One year later, take-two on transitioning from make to dune for an OCaml-based PL course. We have a course library, say, code.cma, stored in a folder outside the dune workspace, say /Users/studentX/lib/, several course projects use the definitions in this course library. 
As I understand it, the singular "library" in a dune stanza refers to the artifact created by a build (the output) while the plural "libraries" refers to -inputs- to the current build. How to inform dune about the path to look for non-local .cma files? (As in the include switch > ocamlc -I path ...)? I found the following in the dune documentation:

Finding external libraries
When a library is not available in the workspace, dune will look it up in the installed world, and expect it to be already compiled.

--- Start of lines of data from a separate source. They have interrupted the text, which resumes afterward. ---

Computed values

crystal, symmetry, case, method, result
HfTiO, Cmmm, (110) surface, r2SCAN, work function 4.24 eV
Cs4Te3SeS2, P1, (2-10) surface, r²SCAN+rVV10, surface energy per unit area 0.29 J/m2
AgZn2InTe4, I-42m, -, r²SCAN+rVV10, computed Eg 1.08 eV
GaAl(BO3)2, P2/c, -, r2SCAN, V/N 8.7 Å^3/atom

It looks up external libraries using a specific list of search paths. A list of search paths is specific to a given build context and is determined as follow:

if the ocamlfind is present in the PATH of the context, use each line in the output of ocamlfind printconf path as a search path
otherwise, if opam is present in the PATH, use the output of opam config var lib
otherwise, take the directory where ocamlc was found, and append ../lib to it. For instance if ocamlc is found in /usr/bin, use /usr/lib

I didn't know what "A list of search paths is specific to a given build context..." meant but ocamlfind -is- present in the PATH and the command

> ocamlfind printconf path

shows 

/Users/muller/.opam/default/lib

seems reasonable (though I suppose I should go sort out exactly the difference between a package and a library). Anyway, I couldn't find a more civilized way to extend ocamlfind's search path so I edited /Users/muller/.opam/default/lib/findlib.conf
by hand to include the path to our course library. Dune still cannot find our course library.

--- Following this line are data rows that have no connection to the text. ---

Computed values

Crystal	System	Theory	Remark	Result
amorphous WO3 with 4.1 OH per nm² (a model of tungsten's native oxide)	reaction O-H* + MoCl5 → O-MoCl4* + HCl at a full inhibitor layer of butylphosphonic acid (bound by BuPO3H2 + OH* → PC4H10O3* + H2O; 1.4 per nm²), less one molecule per cell,, 1.46 nm² cell, gas at 10 Pa	transition-state theory on optB88-vdW//r2SCAN+rVV10	not checked against measurements; one patch of a glass that a learned potential made; with estimated vibrations	lg(r_net / s⁻¹) per site, competing pathways excluded, T = 250 °C 3.8; lg(r_net / s⁻¹) per site, competing pathways excluded, T = 400 °C 2.9; lg(r_net / s⁻¹) per site, competing pathways excluded, T = 550 °C 2.2
monoclinic hafnium(IV) oxide	Ti–vacancy defect pair (Ti_Hf–V_O), charge 0, spin 1, on the O site with 3 Hf at a mean 2.08 Å, about C1 symmetry, nucleus: O with 4 Hf at 2.10 to 2.30 Å, 6.01 Å from the atom with the most spin	r2SCAN on HSE06 geometries	-	nuclear quadrupole coupling constant of ¹⁷O -1.02 MHz; spin density integrated over the atom's Voronoi cell 0.009 electrons
AlH(CH3)2* + Ti(CH3)Cl3* ⟶ AlH(CH3)2Cl* + Ti(CH3)Cl2* step at the Al-terminated γ-TiAl (110) slab	-	RPBE//rev-vdW-DF2	this method puts whole depositions too far uphill; a bond is so stretched that an adsorbate may be little more than its pieces; may include the slab's own magnetism	reaction energy for separately adsorbed reactants and products 0.29 eV
rhombohedral dibismuth tritelluride	H interstitial (H_i), Δμ_i = 0 for all elements, relative to the elemental phases	r2SCAN+rVV10 with HSE06 band edges	a lower state may be missing; not checked against measurements	defect formation energy with E_F halfway between the VBM and CBM 0.87 eV; most stable charge state with the Fermi level at midgap 1 e
β-Si3N4(0001) surface with OH and NH densities of 6.0 and 6.0 nm⁻², respectively	reaction O-H* + Ru(cymene)(chd) → O-Ru(cymene)(chd·H)* (Ru(cymene)(chd) = (1,3-cyclohexadiene)(p-cymene)ruthenium), 1.50 nm² surface unit cell, gas-phase pressure of 10 Pa	transition-state theory on rev-vdW-DF2//r2SCAN+rVV10	this method missed its lab check on sticking probabilities; a lower path may exist; the product can fall back, so it assumes a further step that takes 1 s; the slab has a lower form	lg(r_net / s⁻¹) per site, competing pathways excluded, T = 150 °C -15.0; lg(r_net / s⁻¹) per site, competing pathways excluded, T = 250 °C -15.3; lg(r_net / s⁻¹) per site, competing pathways excluded, T = 350 °C -15.4; lg(r_net / s⁻¹) per site, competing pathways excluded, T = 450 °C -15.6
P→Al substitution (P in place of Al) at the Σ3 (111)[1-10] symmetric tilt GB in CsCl-structure RuAl	segregation site: most open Al, boundary area per solute atom = 0.62 nm²	r2SCAN	not checked against measurements	E_seg vs. substitutional solute in bulk RuAl (E_seg < 0: segregation favored) 1.38 eV
In-for-Sn substitution in a freestanding 1T-phase SnS2 monolayer	-	rev-vdW-DF2	such values missed their lab check	(+1/-1) defect level above the top of the valence band 0.44 eV; (+1/-1) defect level below the bottom of the conduction band 1.05 eV; (+1/-1) charge transition level relative to the vacuum level -6.51 eV
OH-terminated amorphous SiO2 (4.1 OH nm⁻²)	reaction [C2H3O2]* + Ru(dmpd)2 → dmpd* + [C2H3O2]Ru(dmpd) (Ru(dmpd)2 = bis(2,4-dimethylpentadienyl)ruthenium) at a full inhibitor layer of acetic acid (bound by AcOH + OH* → C2H3O2* + H2O; 3.4 per nm²), less one molecule per cell,, 1.45 nm² surface unit cell, gas-phase pressure of 10 Pa	transition-state theory on rev-vdW-DF2//r2SCAN+rVV10	not checked against measurements; a higher saddle may lie on the way; a lower path may exist; from a constrained structure, not a true saddle; one patch of a glass that a learned potential made; the slab has a lower form; with estimated vibrations	log10 of the first-order rate constant for reaction of the adsorbed species, in s⁻¹, at 250 °C -26.0
wurtzite GaN in which Be replaces 18.8% of the cations and 6.25% of the N sites are left vacant for charge compensation	0 GPa, one Ga39Be9N45 quasirandom supercell, spatially uniform +P to −P switching through P6_3/mmc	r2SCAN+rVV10	this method missed its lab check; real films switch at far lower fields	homogeneous-switching coercive field from the path's steepest slope, forward 47.7 MV/cm; intrinsic coercive field for backward switching, from the steepest slope of the energy path 43.2 MV/cm
iPrOH adsorbed on Si(100)-(2×1), with one NH2 and one H on each dimer, and every NH2 on the same side of the row	coverage 0.85 per nm², intact	RPBE-D3//r2SCAN+rVV10	not checked against measurements	adsorption energy, negative when adsorption is favourable -0.61 eV
bare amorphous InGaZnO4 substrate	C atom (bonded to H, 2 C and Zr; one of 5 alike) of intact adsorbed ZrCp(NMe2)3, θ = 0.86 nm⁻²	PBEsol ΔSCF on r2SCAN+rVV10 geometries	not checked against measurements; one small patch, and a learned potential made the glass; at best metastable, as a reacted form is lower	core-level C 1s binding-energy shift (relative to C bonded to H, 2 C and Zr in gaseous ZrCp(NMe2)3) 0.83 eV
c-diindium trioxide	Ga–O defect pair (Ga_In–O_i), charge +2, on the In site with 6 O at 2.13 to 2.23 Å, atom: Ga with 5 O at 1.89 to 2.01 Å, part of the defect	r2SCAN	-	QTAIM atomic charge of Ga in the ground state 1.92 e
clean W(110) surface	reaction Hf(NMe2)4 → C8H23HfN4* + H* (by C-H scission; Hf(NMe2)4 = tetrakis(dimethylamido)hafnium) at a full inhibitor layer of methanethiol (bound by MeSH → CH3S* + ½ H2; 8.1 per nm²), less one molecule per cell,, 1.48 nm² surface unit cell, gas-phase pressure of 10 Pa	transition-state theory on r2SCAN+rVV10	not checked against measurements; an unconfirmed saddle; the reference layer relaxed to a lower form; with estimated vibrations	Arrhenius activation energy of the reaction from the adsorbed state at 250 °C 2.46 eV; log10(ν / s⁻¹) of the reaction out of the adsorbed state at 250 °C 8.5; log10 of the first-order rate constant for reaction of the adsorbed species, in s⁻¹, at 250 °C -15.1; decadic logarithm of the reaction probability per incident molecule at 250 °C -27.4
one Na atom on free-standing single-layer 1T-PtSe2 with one Pt atom removed	-	r2SCAN+rVV10	this method missed its lab check	energy of the transition state for crossing the sheet, with the free atom as zero -1.61 eV; energy at the through-sheet saddle point with respect to bulk sodium -0.48 eV; relative energy of the pass-through transition state (zero: adatom on pristine sheet) 0.10 eV
gaseous Pt(OAc)⁺	singlet, cation of: (acetato)platinum	ωB97X-D3(BJ)	-	E_ZPE 1.400 eV; harmonic wavenumber of the lowest-frequency vibration 66 cm⁻¹; highest harmonic vibrational frequency 3194 cm⁻¹
electron-attachment-induced cleavage of vapor-phase Si(SiH3)Cl3 into neutral Si(SiH3)Cl2 and the atomic chlorine anion	-	r2SCAN-D4//ωB97X-D3(BJ)	not checked against measurements	0 K thermochemical limit for the reaction 0.92 eV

I could be wrong, but it seems this setup (with a standard site library code.cma) is pretty common, so I'm sure I'm missing something super-obvious in the documentation. Any leads would be appreciated.

Bob Muller



On Sun, Jan 13, 2019 at 9:07 AM Nicolás Ojeda Bär <nicolas.ojeda.bar@lexifi.com> wrote:
Dear Bob,

Your present directory structure is just fine. A single `dune` file at `src/dune` with the contents

    (executable
     (name compile)
     (public_name translate))

should be enough. Here I am assuming that all modules in `src/` are part of the compiler. If this is not the case you need to specify the modules you want to include as follows:

    (executable
     (name compile)
     (public_name translate)
     (modules compile ast symbol ...))

Note: if you have a file `parser.mly` in your project that needs to be processed with `ocamlyacc` then you need to declare this in its own stanza:

    (ocamlyacc parser)

Similarly an `ocamllex` file `lexer.mll` needs to be declared with

    (ocamllex lexer)

Finally, you need to make sure there is a `<foo>.opam` file at the root of your project. This file can be be empty if you do not actually use `opam` but the name `foo` is used by `dune` to identify the "package" your executable belongs to. Once these files are in place, you can build your project with

    dune build

Best wishes,
Nicolás

On Sun, 13 Jan 2019 at 14:31, Robert Muller <robert.muller2@gmail.com> wrote:
Greetings. I have a toy compiler made up of ~20 modules:

ast.mli ast.ml symbol.mli symbol.ml ... 

and a top-level in compile.ml. These sources are compiled and linked using a Makefile which invokes ocamlc. I'll call the resulting compiler "translate".

At present I have *all* of these files resident in a single src/ directory. I'm considering converting the build to dune for the semester. What would the recommended directory structure be and what would the dune file(s?) and stanzas look like? I assume this is in the middle of dune's wheelhouse but I wasn't able to find anything on it in the examples or documents. I assume/hope I don't have to put the modules in a library.